▶ [What you will do]:
1 – Check each statement against the text on breath and security below, giving yes or no and an exact quote of the deciding words: (a) the speaker's screams were heard; (b) the writer agrees with the quotation about a secure future; (c) the speaker always had enough air.
2 – In the text on breath and security, which three dangers to the human spirit does the writer add after the quotation?

▶ [Provided text]:
________

A breath.  Caught.  Inside.
A breath.  Exhaled.  Died.
It wasn't enough.  To breathe.

Shallow.
I never could get enough air. 
Enough peace.  Enough anything.
Staggeringly broken. 


By what every breath could not provide:
Life. My life.
Color inside.


Enough air to breathe.
Enough space to be.

All this time I searched for you.
I looked and looked and couldn't see.
I screamed and screamed
But no one heard me.
I waited out the days and nights.
Apologized and explained too much.
Wasn't me.  Wasn't me.  Wasn't me...


A subtle shift.
A sudden strength.
My heart.  My heart.  My heart.  My lungs...
My soul.  My time.
My one.  My one.

My life.
My color.
My air.
My space.

Escape.

Escape.


Thursday, 25 October 2012

Nothing More Dangerous




"Nothing is more dangerous to the adventurous spirit within a man than a secure future."

I agree and would add other dangers that threaten the human spirit are complacency.  Indifference.  Unquestioned material security.  I am terrified by such things.  Perhaps my most genuine fear, spiders aside, is the fear of growing complacent and too secure in the routine of my life.  So secure that I am blind to others needs, others pain, others in general.  So secure that I no longer think or question or grow or no longer desire healthy changes in myself.  So secure I no longer desire an element of insecurity in my existence.

________

▶ [Data shown]:
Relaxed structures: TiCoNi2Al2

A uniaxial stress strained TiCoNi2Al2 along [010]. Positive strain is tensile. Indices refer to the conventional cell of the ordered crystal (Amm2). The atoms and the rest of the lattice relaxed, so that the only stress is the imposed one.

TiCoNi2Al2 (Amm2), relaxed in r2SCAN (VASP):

________

▶ [Exercise results]:
1 –
(a) No: "But no one heard me."
(b) Yes: "I agree and would add other dangers"
(c) No: "I never could get enough air."

2 – Complacency, indifference, and unquestioned material security.